I’ll agree with you right off the bat.  Creating a plan sounds like a pain.  Who has time to research, brainstorm, and document a vision and how you will execute it?  Who wants to monitor what a competitor is doing, establish a target market, or find ways to improve?  And revisiting and tweaking that plan so it reflects changes within your company or in the marketplace?  Forget it!

The truth is; however, we can’t afford not to plan.

It is easy to be busy and go about daily tasks without a clear and specific strategy. But priorities shift.  Our internal and external environments, along with our vision, change. Without focus, we lose sight of what is important.
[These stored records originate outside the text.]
Simulation summary

Compound; Symmetry; Case; Functional; Remark; Isotropic ²⁹Si hyperfine coupling a [MHz]; Axial ²⁹Si hyperfine coupling b (A∥ = a + 2b) [MHz]
diamond cubic Si; Fd-3m; Al on Si's site next to Au on Si's site, charge -1, spin 1/2, about Cs symmetry, nucleus: Si with 3 Si at 2.34 to 2.37 Å and 1 Al at 2.43 Å, 4.49 Å from the atom with the most spin, mean of 2 alike; PBEsol on HSE06 geometries; the isotropic part lacks core polarization; -13.4; -3.82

DFT results

With r²SCAN, we obtain for TiMnCoSi (space group F-43m) a largest shear thickness coupling k2 of 0.7 %, a largest clamped film e31f of 0.77 C/m² and a largest harvesting figure of 1.3 GPa.

With r²SCAN, we obtain for K2GeF6 (space group P-3m1) a rms displacement along one axis at 298 K (K) of 0.137 Å, a rms displacement along one axis at 298 K (Ge) of 0.103 Å and a rms displacement along one axis at 298 K (F) of 0.138 Å.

HSEsol predicts that the (112̄0) Zn₂SSe surface (#160) (7.8 Å thick) has an E_vac − E_VBM of 6.58 eV.
rev-vdW-DF2 gives an ultrathin sheet of Ge₂SSe (#11) (N = 2 layers) (remark: doubtful) an energy of cleavage of 0.46 J/m^2.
Calculated properties

When Sc$_{3}$Sn intermetallic (P6$_{3}$/mmc, No. 194) is calculated with DFT-LDA, the N(E) within ~0.2 eV of E$_{F}$ is 1.826 states/eV per atom. We ran SCAN+rVV10 on MnIn (P6/mmm) and found that its average volume per atom is 20.7 A^3/atom. When RbKNb2O6 (R3m) is calculated with HSE06 hybrid DFT, the calculated E$_{gap}$ is 3.86 eV. When the scandium gallium aluminum nitride Sc$_{3}$GaAl$_{2}$N$_{6}$ (P3m1, No. 156) (constrained to the In$_{3}$GaAl$_{2}$N$_{6}$ lattice) is calculated with evGW@r²SCAN, the calculated E$_{gap}$ is 4.54 eV. We ran HSE06 hybrid DFT on the zinc sulfide ZnS (P3m1, No. 156) (+1% biaxial strain parallel to (10-10)) and found that its length of lattice vector c is 31.65 Å, its density is 4.004 g/cc, its average distance from each atom to its closest neighbor is 2.353 Å, its min. Zn–1NN distance is 2.352 Å, its first-shell Zn bond distance (max.) is 2.367 Å and its out-of-plane strain normal to (10-10) is -0.785 %. In experiments on unstrained ZnS (wurtzite, P63mc), the density is 4.087 g/cm³ (298 K, artificial, 0.15% Fe total impurity). We ran HISS on Nb$_{2}$Fe intermetallic (I4/mcm, No. 140) and found that its lowest zone-center optical phonon frequency (negative if imaginary) is -228.8 1/cm. When ordered Cs$_{0.5}$Rb$_{1.5}$KTlTe$_{2}$ (Pm, No. 6) is calculated with PET-OMat-S (machine-learned potential), the lowest zone-center optical phonon frequency (negative if imaginary) is 14.02 1/cm. When scheelite-type SrMoO4 (I41/a) is calculated with DFT (PBEsol), the average volume per atom is 14.4 A^3/atom. When it is measured, the volume is 14.55 Å³/atom (diffraction). We ran HSE06 hybrid DFT on the rubidium beryllium chloride RbBeCl$_{3}$ (Cmc2$_{1}$, No. 36) (+2.4% [001] uniaxial strain) and found that its calculated E$_{g}$ (direct) is 6.773 eV. When TiCd$_{2}$ intermetallic (P4/nmm, No. 129) is calculated with DFT (PBEsol), the average volume per atom is 18.9 A^3/atom. We ran PET-MAD-S 1.6 (machine-learned potential) on ordered K$_{0.5}$Rb$_{0.5}$HF$_{2}$ (I422, No. 97) and found that its average volume per atom is 14.4 A^3/atom. We ran r2SCAN meta-GGA on the strontium lead sulfide Sr$_{4}$PbS$_{5}$ (I4/m, No. 87) (remark: doubtful) and found that its m$_{e}$* is 0.46 m_0.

We stay comfortable, urgently putting out the same fires every day. 

We need to be proactive.  We need to take our business, our personal life, and our career, into our own hands. 

Even a man with a can has a plan!  But it shouldn’t stop there...
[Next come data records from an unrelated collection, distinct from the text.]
Calculations on orthorhombic Mg$_2$ZrCu (Cmcm) with DFT-HSE06 yield a calculated band gap of 0.00 eV.
Calculations on rhombohedral BaPd$_4$O$_8$ (R$\bar{3}$m) (cell parameters taken from BaNi$_4$O$_8$) with DFT-r2SCAN (remark: doubtful: the cells may differ in a second way, such as a distortion that only some of them made, so their differences needn't come from the stated change) yield a density of states within about 0.4 eV of the Fermi level of 0.604 states/eV per atom.
With MS-PBEl, we obtain for monoclinic MoPt$_2$S$_6$ (C2/m) a net moment of 0.22 μB per atom.
Calculations on orthorhombic Zn$_2$HgSSe$_2$ (Cmc2$_1$) with DFT-HSE06 yield a mean electron mass of 0.12 electron masses.
With PBEsol+DMFT, we obtain for cubic Ba$_2$FeTaO$_6$ (Fm$\bar{3}$m) (P4/mmm atomic arrangement with 100% mixed pairs) (remark: not the ground state) a largest lasting moment of a d shell in the paramagnet of 4.715 μB and a largest instantaneous moment of a d shell of 4.742 μB.
With WC, we obtain for tetragonal Ru$_2$NiAl$_3$ (P4/mmm) a density of states within about 0.2 eV of the Fermi level of 0.566 states/eV per atom.
Calculations on cubic Li$_6$PO$_5$I (F$\bar{4}$3m) (+1% (001) biaxial strain) with MS0 yield a volume of 11.3 Å³ per atom.
With DFT-r2SCAN, we obtain for monoclinic Cd$_2$SnO$_4$ (C2/m) a hole mass (harmonic mean over directions) of 1.604 m_e.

formula & space group & case & functional & remark & result \\
\hline
orthorhombic ordered TaGa0.5Al0.5 (110) & No. 47 & 4.6 Å thin film & DFT-PBE & - & average DOS within approximately ±0.2 eV of the Fermi level 0.723 states/eV per atom \\
orthorhombic CHf2N2Ti (010) & No. 44 & 9.0 Å thin film & PBE+rVV10L & - & average DOS within approximately ±0.2 eV of the Fermi level 0.271 states/eV per atom \\
tetragonal GeRuTi (001) & No. 129 & 18.2 Å thin film & DFT-PBEsol & - & average DOS within approximately ±0.2 eV of the Fermi level 0.445 states/eV per atom \\
Heusler TiAlRu2 & Fm-3m & - & DFT (r2SCAN) & - & average DOS within approximately ±0.2 eV of the Fermi level 0.845 states/eV per atom; Fermi-surface average of vF 3.459 10⁵ m/s \\
CoP & - & (001)-oriented film, t ≈ 11 Å, outermost P atoms replaced with As & DFT-PBEsol & - & average DOS within approximately ±0.2 eV of the Fermi level 0.455 states/eV per atom \\
Pt2Ga3 & P-3m1 & (0001) surface, 21.0 Å film & DFT (r2SCAN) & - & average DOS within approximately ±0.2 eV of the Fermi level 0.220 states/eV per atom \\
tetragonal InLiO (110) & No. 123 & 4.3 Å thin film & DFT-PBEsol & - & average DOS within approximately ±0.2 eV of the Fermi level 0.226 states/eV per atom \\
monoclinic HfN6Ti5 (100) & No. 12 & 19.4 Å thin film & DFT (r2SCAN) & - & average DOS within approximately ±0.2 eV of the Fermi level 0.423 states/eV per atom \\
hexagonal InS2Ta (11-20) & No. 187 & 6.7 Å thin film & DFT-PBE & doubtful & average DOS within approximately ±0.2 eV of the Fermi level 0.355 states/eV per atom \\
hcp Cd (0001) & No. 194 & 10.6 Å thin film & PBEsol+D3(BJ) & doubtful & average DOS within approximately ±0.2 eV of the Fermi level 0.225 states/eV per atom \\
rhombohedral Al2NbRu4Ti (11-20) & No. 166 & 6.4 Å thin film & DFT (r2SCAN) & - & average DOS within approximately ±0.2 eV of the Fermi level 0.585 states/eV per atom \\
B4N2AsP & R3m & (11-20) surface, 7.4 Å film & DFT-PBE & - & average DOS within approximately ±0.2 eV of the Fermi level 0.052 states/eV per atom \\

{"formula": "Hf(NEtMe)4 adsorbed on dried amorphous SiO2, with strained, exposed Si and 1.4 free OH per nm²", "case": "coverage 0.69 × 10¹⁴ cm⁻², molecular state", "xc": "r2SCAN+rVV10", "remark": "one small patch, and a learned potential made the glass; the surface is metastable, as it has a lower form; at best metastable, as a reacted form is lower in r2SCAN+rVV10", "shortest bond from adsorbate Hf to surface O [Å]": 2.28, "shortest bond from adsorbate N to surface Si [Å]": 1.88, "shortest hydrogen bond (O-H···N, from the surface's H to the acceptor) [Å]": 1.92, "largest change in Hf-N bond length on adsorption [Å]": 0.297, "largest change in C-N bond length on adsorption [Å]": 0.047, "largest change in C-H bond length on adsorption [Å]": -0.016}
{"formula": "HfF₄ adsorbed on the W(110)(2×1)-O surface with O in threefold hollows at 1/2 ML", "case": "coverage 0.88 × 10¹⁴ cm⁻², molecular state", "xc": "vdW-DF2", "shortest bond from adsorbate Hf to surface O [Å]": 2.33}
{"formula": "HfBr₄/(2×2)-O/Ru(0001) with a quarter monolayer of hcp-site O", "case": "coverage 0.99 × 10¹⁴ cm⁻², molecular state", "xc": "vdW-DF2", "remark": "partly dissociated, with a bond stretched by over 18%; a bond of the surface opens", "shortest bond from adsorbate Hf to surface O [Å]": 1.94}
{"formula": "Hf(NMe2)4 adsorbed on amorphous InGaZnO4 with 6.9 OH per nm²", "case": "coverage 0.86 × 10¹⁴ cm⁻², molecular state", "xc": "r2SCAN+rVV10", "remark": "one small patch, and a learned potential made the glass; the surface is metastable, as it has a lower form", "shortest bond from adsorbate Hf to surface O [Å]": 2.16, "shortest bond from adsorbate N to surface Ga [Å]": 1.99, "shortest hydrogen bond (O-H···N, from the surface's H to the acceptor) [Å]": 1.83, "largest change in Hf-N bond length on adsorption [Å]": 0.223, "largest change in C-N bond length on adsorption [Å]": 0.025}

Simulation summary

When LuAlO3 (space group R-3c) is calculated with r2SCAN (remark: has imaginary modes; without LO-TO splitting), the top optical phonon is 781 cm⁻¹.
When the cobalt platinum sulfide Co5PtS8 (space group F-43m, cubic) is calculated with r2SCAN (remark: without LO-TO splitting), the top optical phonon is 442 cm⁻¹.
We ran r2SCAN on Nb2Pt3S8 (space group Pbam) (remark: without LO-TO splitting) and found that its top optical phonon is 407 cm⁻¹.
We ran r2SCAN on the strontium thulium niobium oxide Sr2TmNbO6 (space group Imm2, orthorhombic) (remark: has imaginary modes; without LO-TO splitting) and found that its top optical phonon is 858 cm⁻¹.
DFT results

We ran r²SCAN on Ti3TaFe2 in P4/mmm, tetragonal and found that its resistivity × MFP, worst axis is 18.5 ×10⁻¹⁶ Ω m² and its current spin polarization is 6 %.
Within rev-vdW-DF2, alpha-AuO2F6 (-3% uniaxial strain along [100]) is found to have a volume of 13 Å³/atom. In experiments on unstrained AuO2F6 (P-1), the volume is 13.27 Å³/atom (diffraction).
Within HSE06@PBE, Ga3Al5N8 (P3m1) (P3m1 order with 25% unlike pairs) is found to have a calculated smallest direct gap of 4.240 eV.
Ga4SbP3 (P-43m) (on the lattice of Al4SbP3) was studied in PBEsol, where its calculated band gap equals 0.3 eV.
Within EAM (force field), B11 TiAg (P4/nmm) (+1.5% biaxial strain in the (001) plane) is found to have a volume of 18 Å³/atom. In the lab, unstrained TiAg (P4/mmm) shows a volume of 17.17 Å³/atom (diffraction).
First-principles data

* a-SiO2 with a surface OH coverage of 4.1 per nm², reaction O-H* + MoCl5 → O-MoCl4* + HCl at a full inhibitor layer of bis(dimethylamino)dimethylsilane (bound by SiMe2(NMe2)2 + H* → SiC4H12N* + C2H7N; 2.1 per nm²), 1.45 nm² supercell: r²SCAN+rVV10 (remark: one patch of a glass that a learned potential made; the slab has a lower form) reacting H–Cl bond distance at the saddle point 1.50 angstrom, reacting Mo–O bond distance at the saddle point 1.99 angstrom, reacting O-H distance at the transition state, shortest of 3 1.01 angstrom, longest of the 3 reacting O–H distances at the transition state 1.53 angstrom, reacting Mo–Cl bond distance at the saddle point 2.61 angstrom
* a-Al2O3 with a surface OH coverage of 7.2 per nm², reaction O-H* + MoCl5 → O-MoCl4* + HCl at a full inhibitor layer of acetylacetone (enol) (bound by Hacac + OH* → C5H7O2* + H2O; 3.6 per nm²), less one molecule per cell,, 1.11 nm² supercell: r²SCAN+rVV10 (remark: one patch of a glass that a learned potential made; the slab has a lower form) reacting H–Cl bond distance at the saddle point 1.62 angstrom, reacting Mo–O bond distance at the saddle point 1.78 angstrom, reacting O–H bond distance at the saddle point 1.15 angstrom, reacting Mo–Cl bond distance at the saddle point 2.98 angstrom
Ti4NbW3Cu4 in P-1, triclinic, at p = 2.5 GPa; PBEsol; atomic volume: 14.3 Å³/atom
CrZr2NbN4 in I-4m2, tetragonal, ferromagnetically ordered; RPA@PBEsol (remark: doubtful: it includes the strain energy of another functional's geometry); formation energy: -1.26 eV/atom
2H-LiTaS2 in P63/mmc; PBEsol (remark: without LO-TO splitting); maximum zone-center phonon frequency (no LO-TO splitting): 467 1/cm
KSrP in P4/nmm, tetragonal; PBEsol; lowest Γ-point phonon frequency excluding acoustic modes (imaginary reported as negative): 14.65 1/cm; onset of the high-absorption region (α ≥ 10/μm): 2.009 eV; reflectivity R(λ = 589 nm): 29.28 %; real refractive index (589 nm): 3.249; k at 589 nm: 0.568; real refractive index (193 nm): 0.893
DFT results

Within DFT (r2SCAN), the (001) surface of ScMo3 (space group P4/nmm) is found to have a surface energy per unit area of 0.84 J/m^2.

Within G0W0 from r²SCAN, cubic Ca1 Na1 P1 (space group F-43m) is found to have a minimum direct gap from r²SCAN-based G₀W₀ of 3.24 eV and an Eg,dir − Eg (G0W0 on r2SCAN) of 0.14 eV.

Within r²SCAN+U, monoclinic As9 B1 Fe1 Ga7 O36 (space group C2) is found to have a volume of 13.4 Å³ per atom.

Within DFT (r2SCAN), tetragonal Au1 Ta3 (space group P4mm) is found to have a crystallographic density Dx of 17.28 g/cc, an E_hull (compound itself excluded from the hull) of 38 meV per atom, a cohesive energy Ec of 6.90 eV per atom and a Fermi-level density of states of 0.85 per eV per atom.

Within DFT (r2SCAN), tetragonal La1 Mg8 (space group I4/mmm) is found to have a volume of 24.7 Å³ per atom.

tetragonal Co1 Ga5 U1 (space group P4/mmm) was studied in DFT (r2SCAN), where its ΔHf equals -0.38 eV per atom.

The (041) surface of La2Cu2Pb (space group Cmmm) was studied in DFT (r2SCAN), where its surface energy per unit area equals 0.79 J/m^2.

BiRu2O6 (space group P-31m) was studied in r²SCAN+rVV10, where its highest magnetic moment on any atom equals 1.28 μB, its magnetic polarization J equals 0.00 T and its energy of the lowest non-ferromagnetic order relative to the ferromagnetic state equals -40 meV per magnetic atom.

First-principles data

Ba2La2InGa3Al4 [I4mm] was studied in HSE06, where its ΔEf equals -0.5 eV per atom. hexagonal pentacopper silicide (Cu5Si) [P-62m] (-3% strain applied along the [11-20] axis) was studied in HSE06 (remark: without LO-TO splitting), where its highest-frequency Γ mode without LO–TO splitting equals 278 cm^-1.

{"compound": "Si vacancy near the interface of SiO2 on 4H-SiC(11-20)", "system": "4H-SiC side of interface 2, depth 5.3 Å, site with 4 C neighbors", "method": "hybrid DFT (HSE06)", "remark": "one site in one model; the defect moves or rebonds away from this site; this method missed its lab check; includes rebonding", "E_opt(+2 → +1) above EV of 4H-SiC [eV]": 1.64, "Franck-Condon relaxation energy in charge state +1 after the vertical transition from +2 [eV]": 0.38, "E_opt(+1 → +2) above EV of 4H-SiC [eV]": 0.88, "Franck-Condon relaxation energy in charge state +2 after the vertical transition from +1 [eV]": 0.39, "mass-weighted structural difference between the equilibrium geometries in charge states +2 and +1 [amu^½ Å]": 11.5}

How could strategy work for you?

Wednesday, December 7, 2011

And Away We Go!

Is there anything scarier than starting your own business?
Roaches?  Snakes?  Likely so, but I’m finding that starting a small business can be pretty darn scary too.
My family and friends include a number of entrepreneurs.  Insurance agents, doctors, engineers, restaurant and childcare professionals… you name it!  These people are courageous and admirable risk-takers.  They know their talents and strengths, and went out on their own, knowing they were capable of great things.
Inspired by these individuals, becoming an entrepreneur has always been in the back of my head.  However, somehow, the timing was never quite right.  That little voice questions if the timing is truly perfect.  A pinch of fear asks if this courageous and risk-taking path could be mine too?
Dale Carnegie says that the best way to conquer fear is to imagine the worst case scenario.  Once you come to terms with that, any result is better (or at least no worse) than expected.
Steve Jobs wisely noted that, “Almost everything, all external expectations, all pride, all fear of embarrassment or failure: These things just fall away in the face of death.”
So what is there to lose? 
Are there things I won’t know?  You bet!  Will I learn some lessons and fall on my face along the way?  Likely so!  But that’s the beauty of risk!  Pushing yourself to see what you have the potential to become!  Trying so you never have to wonder “What if…?” 
What an amazing opportunity!  With that, I make my leap.